A case can be dismissed as having no merit without a hearing.
if the judge decides they have a case then ordinarily, they would reschedule to hear full arguments.
In this case the original GLP application went to hearing, the KC was sent away after some assistance from the judge to re frame their arguments in a legally competent fashion.
The judge also decided to hear the reframed arguments of the GLP, to decide if they had a case and at all, and to determine if the EHRC acted in an unlawful way, all in one go.
IMHO the GLP in their submissions were still incoherent, hence the judges quite argumentative stance, which one might expect at a preliminary hearing.
The judge, then today heard what defence the EHRC had against the idea that their advice was contrary, or outside of the scope of the SC rulings.
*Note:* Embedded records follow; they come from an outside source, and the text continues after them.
Calculated properties

Crystal; Symmetry; System; experimental value; Theory; Result
beta-MgPd3; Pm-3m, #221; -; -; MACE-MPA-0 (machine-learned potential); lowest optical phonon at the zone centre (negative if imaginary) 113.8 cm⁻¹
NaLiV2Se4; P2/m, #10; -; -; MACE-MPA-0 (machine-learned potential); lowest optical phonon at the zone centre (negative if imaginary) -83.10 cm⁻¹
SnGeSi2O8; Pm, #6; -; -; rigid-ion Morse (force field); lowest optical phonon at the zone centre (negative if imaginary) -99.95 cm⁻¹
Rh3Si2; P-3m1; +1% biaxial strain in the (0001) plane; -; r2SCAN; lowest optical phonon at the zone centre (negative if imaginary) 170.8 cm⁻¹
Cd2HgSTe2; P3m1, #156; -; -; PET-MAD-S 1.6 (machine-learned potential); lowest optical phonon at the zone centre (negative if imaginary) 21.40 cm⁻¹
CuIn2SbS2; I-4m2, #119; -; -; PBEsol; lowest optical phonon at the zone centre (negative if imaginary) 32.03 cm⁻¹
Ba2HfO4; I4/mmm; at 12 GPa; -; PBE; "lowest optical phonon at the zone centre (negative if imaginary) 104.1 cm⁻¹; mean electronic relative permittivity 4.444"
ZnN2H4Se; P2_1, #4; using the ZnN2H4Te cell parameters; -; PBEsol; lowest optical phonon at the zone centre (negative if imaginary) 59.38 cm⁻¹
In5N2As3; C2, #5; -; -; PET-OMat-S+D3(BJ) (machine-learned potential); lowest optical phonon at the zone centre (negative if imaginary) 60.29 cm⁻¹
HfTi6C7; R-3m; -; -; PET-OMat-S (machine-learned potential); lowest optical phonon at the zone centre (negative if imaginary) 84.47 cm⁻¹
fluorite-type Al2Cu; Fm-3m; -; -; PET-OMat-S (machine-learned potential); lowest optical phonon at the zone centre (negative if imaginary) 255.7 cm⁻¹
SiGe; P6_3/mmc, #194; ε_[11-20] = -1.2%, uniaxial; -; GFN1-xTB (tight binding); lowest optical phonon at the zone centre (negative if imaginary) 49.79 cm⁻¹
W3Nb4; R3m; -; -; PET-OMat-S (machine-learned potential); lowest optical phonon at the zone centre (negative if imaginary) 22.31 cm⁻¹
wurtzite gallium nitride; P6_3mc, #186; ε_biax = -1.5% in the (11-20) plane; -; PET-MAD-S 1.6 (machine-learned potential); lowest optical phonon at the zone centre (negative if imaginary) 141.2 cm⁻¹
HgZnSeTe; R3m, #160; -; -; r2SCAN; lowest optical phonon at the zone centre (negative if imaginary) 27.34 cm⁻¹
Hg2PbSe2Te; Immm, #71; -; -; PET-MAD-S 1.6 (machine-learned potential); lowest optical phonon at the zone centre (negative if imaginary) -78.21 cm⁻¹
CaTiAsBr; Pmm2, #25; -; -; PET-OMat-S (machine-learned potential); lowest optical phonon at the zone centre (negative if imaginary) 53.00 cm⁻¹
corundum-type indium oxide; -; -; In2O3 (Ia-3): electronic permittivity = 3.95, refractive index = 2.043 (single crystal, at 800 nm); r2SCAN; "lowest optical phonon at the zone centre (negative if imaginary) 127.6 cm⁻¹; mean electronic relative permittivity 4.473; long-wavelength refractive index (mean over directions) 2.115"
Ba3HfZrO7; I4mm, #107; -; -; MACE-MPA-0 (machine-learned potential); lowest optical phonon at the zone centre (negative if imaginary) 59.66 cm⁻¹
thallium iodide; -; 2D sheet, +0.5% in-plane biaxial strain; -; LDA; lowest optical phonon at the zone centre (negative if imaginary) 20.23 cm⁻¹
TiZr4N5; Immm, #71; -; -; SevenNet-0 (machine-learned potential); lowest optical phonon at the zone centre (negative if imaginary) 111.0 cm⁻¹
Ga4P2AsSb; P-42m, #111; -; -; PBE+D3(BJ); lowest optical phonon at the zone centre (negative if imaginary) 63.99 cm⁻¹
BaZrO2Se; P4/mmm, #123; at a pressure of 10 GPa; -; PBEsol; lowest optical phonon at the zone centre (negative if imaginary) -132.3 cm⁻¹
TiSn3S3Se5; Pm, #6; -; -; PET-OMat-S+D3(BJ) (machine-learned potential); lowest optical phonon at the zone centre (negative if imaginary) 27.71 cm⁻¹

LAK gives ordered Sn0.5Ge0.25Si0.25 [P-4m2] a calculated smallest direct gap of 0.259 eV.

Within optB88-vdW//rev-vdW-DF2, the splitting of surface-bound HF into fluorine and hydrogen adatoms on the (0001) face of ruthenium already carrying 3.9 CO per square nanometer (surface cell area 1.02 nm²) (remark: the same calculation in rev-vdW-DF2 missed its lab check on clean surfaces' barriers; it binds differently on the clean surface) is found to have a transition-state destabilization relative to the clean surface, both energies referenced to the gas (positive = less stable) of -0.02 eV. Mo(C6H6)(CO)* → Mo(CO)* + C6H6* on Mo(110) precovered with 8.0 O atoms/nm² (surface cell area 1.12 nm²) was studied in r2SCAN+rVV10//rev-vdW-DF2 (remark: the same calculation in rev-vdW-DF2 missed its lab check on clean surfaces' barriers; the barrier may be too high, as the path starts above the reactants' lowest state; the layer rearranges into a higher form than its reference, and a lower one may exist; only an estimate, as no saddle converged; it binds differently on the clean surface), where its transition-state destabilization relative to the clean surface, both energies referenced to the gas (positive = less stable) equals 2.86 eV. the reaction Rh(acac)(cod)* → Rh(cyclo[CH2CH2CHCHCH2CHCHCH])(acac)* + H* on Rh(111) precovered with 5.1 H per nm² (1.57 nm² cell, acac: acetylacetonate, cod: 1,5-cyclooctadiene) was studied in r2SCAN+rVV10//rev-vdW-DF2 (remark: the same calculation in rev-vdW-DF2 missed its lab check on clean surfaces' barriers; the slab's lower magnetic state isn't used; it binds differently on the clean surface), where its transition-state destabilization relative to the clean surface, both energies referenced to the gas (positive = less stable) equals 0.22 eV.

P at the bcc Mo Σ3(110) twist grain boundary, one solute atom per 0.84 nm² by r2SCAN (remark: not checked against measurements) -> segregation energy to the free surface, referenced to a substitutional solute in bulk Mo, without solute migration to another surface site after cleavage (negative favours segregation) -2.02 eV
interfacial Nb in the Mo(110)/N-TiN(111) coincidence interface (N-terminated TiN), one solute atom per 0.98 nm², matched at 14:13 surface cells, rotated by 0.8°, TiN strained by 0.2% and -2.7% by r2SCAN (remark: not checked against measurements; an idealized interface, with no sites tried inside the TiN; the fracture surfaces are metastable) -> free-surface segregation energy of a solute from a substitutional site in bulk Mo to the TiN fracture surface (negative if bound) -2.25 eV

- single Ir atom on unsupported 1H-phase WS2 monolayer with a W vacancy and three of the S atoms bonded to it also missing, cut from the upper face: HSE06+rVV10 on r2SCAN+rVV10 geometries (remark: the same calculation in r2SCAN+rVV10 missed its lab check) binding energy at the most stable site, relative to the free atom (positive = bound) 8.16 eV, most favorable site energy, adatom on the perfect sheet as reference -5.47 eV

{"formula": "Ag2LaSn2Sr", "sg": "P-3m1", "xc": "LDA", "remark": "doubtful: it includes the strain energy of another functional's geometry", "enthalpy of formation [eV atom⁻¹]": -0.6}
{"formula": "F6PbSr", "sg": "P312", "xc": "rev-vdW-DF2", "enthalpy of formation [eV atom⁻¹]": -2.7}
{"formula": "GeHfO8Pb2", "sg": "Cmmm", "xc": "r2SCAN", "enthalpy of formation [eV atom⁻¹]": -1.8}
{"formula": "Sc2SnAs", "sg": "R-3m", "xc": "MS-PBEl", "enthalpy of formation [eV atom⁻¹]": -1.0}
{"formula": "NbMoPt6Zn4", "sg": "I4/mmm", "xc": "r2SCAN", "enthalpy of formation [eV atom⁻¹]": -0.6}
{"formula": "MgSr2Zn", "sg": "Fm-3m", "xc": "optB86b-vdW", "enthalpy of formation [eV atom⁻¹]": -0.1}
{"formula": "Ca2MgSe3", "sg": "P-3m1", "xc": "LDA", "enthalpy of formation [eV atom⁻¹]": -1.9}
{"formula": "SrAg2GaSi", "sg": "I4mm", "xc": "AM05", "enthalpy of formation [eV atom⁻¹]": -0.3}
{"formula": "HfMgPt4Zn2", "sg": "P4/mmm", "xc": "GAM", "enthalpy of formation [eV atom⁻¹]": -0.7}
{"formula": "K2Pb2S3", "sg": "C2/m", "xc": "BEEF-vdW", "enthalpy of formation [eV atom⁻¹]": -0.8}
{"formula": "AlCu4GeScTi", "sg": "P4/mmm", "xc": "r2SCAN", "enthalpy of formation [eV atom⁻¹]": -0.3}
{"formula": "GeHfTa", "sg": "Fmmm", "xc": "MACE-MPA-0 (machine-learned potential)", "enthalpy of formation [eV atom⁻¹]": -0.5}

DFT results

At the r²SCAN+rVV10 shifted to the HSE06 gap level, LiTlReCl6 in P-31c shows a direct optical absorption onset E_onset at 1 μm⁻¹ of 2.92 eV, a calculated absorption threshold measured from the band-gap energy of 0.10 eV, a direct optical absorption onset E_onset at 10 μm⁻¹ of 3.09 eV, a direct absorption coefficient at 589 nm of 0.00 per μm and an ideal solar conversion efficiency of a 0.5 micron thick PV cell without phonon-assisted absorption of 4.6 %.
Computed values

[DFT-r2SCAN] TaNb2TiC4 in P4/mmm, No. 123, neutral carbon vacancy (next to 2 Nb, 2 Ta and 2 Ti), 32-atom supercell: near-Fermi-level density of states (DOS, window half-width ≈ 0.4 eV) = 0.322 states/eV per atom
[DFT (LDA)] enargite-type Cu3SbS4, ruthenium incorporated on the antimony sublattice, 1/4 substitution: near-Fermi-level density of states (DOS, window half-width ≈ 0.4 eV) = 0.309 states/eV per atom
First-principles data

Compound & System & Functional & Remark & Result \\
\hline
a parallel bilayer of WSe2 midway between AbA BcB and AbA CaC stacking & at +2% biaxial strain, sites lettered from the bottom, anions in capitals & rev-vdW-DF2 & not checked against measurements; sensitive to the choice of valence shells & E − E(AbA BcB) 17.91 meV per unit cell; interlayer distance between facing atomic planes 3.272 Å \\
a bilayer of MoSSe (S-Mo-Se from the bottom) on MoSSe (Se-Mo-S from the bottom) midway between AbA BcB and AbA CaC stacking & sites lettered from the bottom, anions in capitals & optB86b-vdW & not checked against measurements; sensitive to the choice of valence shells & E − E(AbA BcB) 16.88 meV per unit cell; interlayer distance between facing atomic planes 3.112 Å \\
bilayer of MoSSe (S-Mo-Se from the bottom) on MoSe2 in AbA AbA stacking & sites lettered from the bottom, anions in capitals, strained to a common lattice & rev-vdW-DF2 & not checked against measurements; sensitive to the choice of valence shells & E − E(AbA BcB) 81.56 meV per unit cell; interlayer distance between facing atomic planes 3.695 Å \\
single-layer WSe$_{2}$ capped with one H-MoSTe layer (S-Mo-Te, Te outermost) in AbA-CaC stacking order & sites lettered from the bottom, anions in capitals, strained to a common lattice & r2SCAN+rVV10 & not checked against measurements & E − E(AbA BcB) 7.78 meV per unit cell; interlayer distance between facing atomic planes 3.157 Å; potential step (top vacuum minus bottom vacuum) 1474.8 mV; frequency of the shearing vibration between rigid layers 14.8 cm⁻¹; interlayer breathing frequency ω$_{LB}$ in the rigid-layer model 27.5 cm⁻¹; net electron gain of the top layer from the bottom layer 1.84 ×10¹² cm⁻² \\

The SC ruling was in plain English. And it sat firmly down on all the case law such as Croft, that went before the EQA. Ergo they are dead letter, have no meaning anymore.
BTW neither does the GRA as will come to fruition.
In trying to think of an analogy the application is based on
My mummy said i could have a chocolate treat at three o clock, but she didn’t say whether that was am or pm.
Dad said obviously that was pm because you would be asleep at 3am.
well i might be awake….
it is utter bollocks and we should all be eating raw beetroot with marmite spread on it should they win.